Customer referral programs have been a staple of marketing plans in many organizations for years. The axiom about the marketing cost to acquire customers relative to retaining them is well known, even if it has some variation (10 times more, 8 times more, 5 times more- others?). The exact number is not as significant as the realization that targeting current customers is essential to marketing effectiveness. Thus, it is in marketers' best interests to figure out how to nurture relationships that exist already.
Tapping Customer Connections
One strategy used in customer relationship management is to tap the social connections of customers by devising referral programs. The task of acquiring customers can be made easier by enlisting the help of current customers to recommend a business to their family, friends, or co-workers. Customers become a part of your sales team, sharing their experiences with their contacts. Although many customers voluntarily refer brands to their contacts, referral programs often sweeten the pot by offering incentives for referring someone who eventually becomes a customer (e.g., cash or free product). Finding new customers is challenging enough; why not enlist people already convinced of the value of your brand to advocate on your behalf?
The Surprising Payoff of Retention Programs
Customer acquisition is a significant motivation to implement referral programs, but they also can be an effective means of increasing customer retention. In a study published in the July 2013 issue of the Journal of Marketing, researchers Ina Garnefeld, Andreas Eggert, Sabrina Helm, and Stephen Tax examined the effects of customer referral programs on customer loyalty. Analyzing a data set from a global telecommunications company, they found that participation in a referral program has a pronounced effect on customer retention and loyalty. Defection rates among customers participating in a referral program dropped from 19% to 7% in one year. And, not only did referral program participants hang around as customers, but they spent more, too. Average monthly revenue from these customers grew by 11% compared to a control group.
Interestingly, customer tenure was negatively related to customer loyalty. Newer customers demonstrated a more positive relationship between referral program participation and attitudinal loyalty (i.e., liking and positive psychological attachment to the brand). An explanation for this finding is that \making referrals is a way for newer customers to align their attitudes ("I feel good about my cell phone provider") and behaviors.
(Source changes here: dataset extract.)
In-Ga-O in the amorphous phase (In:Ga at. ratio 1:2)  In atom (neighbours O at 2.07, 2.09, 2.11, 2.18 and 2.44 Å; nearest metal Ga at 3.12 Å; 2.35 Å from the defect) at an O vacancy (charge +1; the missing O was bonded to 2 In and 1 Ga; nearest metals Ga at 1.7 Å, In at 2.0 Å, In at 2.3 Å, Ga at 3.4 Å and Ga at 3.4 Å)  LAK on r2SCAN geometries  not checked against measurements; a learned potential made the glass; the isotropic part lacks core polarization; this form is never the stable one in HSE06  ¹¹⁵In Fermi contact hyperfine coupling 62.0 MHz; smallest-magnitude principal value of the ¹¹⁵In hyperfine tensor 57.0 MHz; principal ¹¹⁵In hyperfine coupling constant of intermediate magnitude 59.0 MHz; principal ¹¹⁵In hyperfine coupling constant of greatest magnitude 70.0 MHz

Customers that have had a longer relationship with a firm may have already achieved internal consistency in their feelings and behaviors toward a brand.
Customer Referrals: A Dual Focus
Findings from the Garnefeld et al. study should prompt marketing managers to re-evaluate their use of customer referral programs. A tactic with a long history of being used for customer acquisition has a dual benefit of strengthening relationships with existing customers. An additional consideration in the research was reward size. Not surprisingly, a large reward (€50) had a positive effect on the interaction between program participation and attitudinal loyalty than a small reward (€5). In other words, offer sufficient value for customers to advocate on your behalf. The money invested will not only bring in new customers, but it could be instrumental in retaining current customers. Reducing customer defections is a key to improving profitability that must not be overlooked.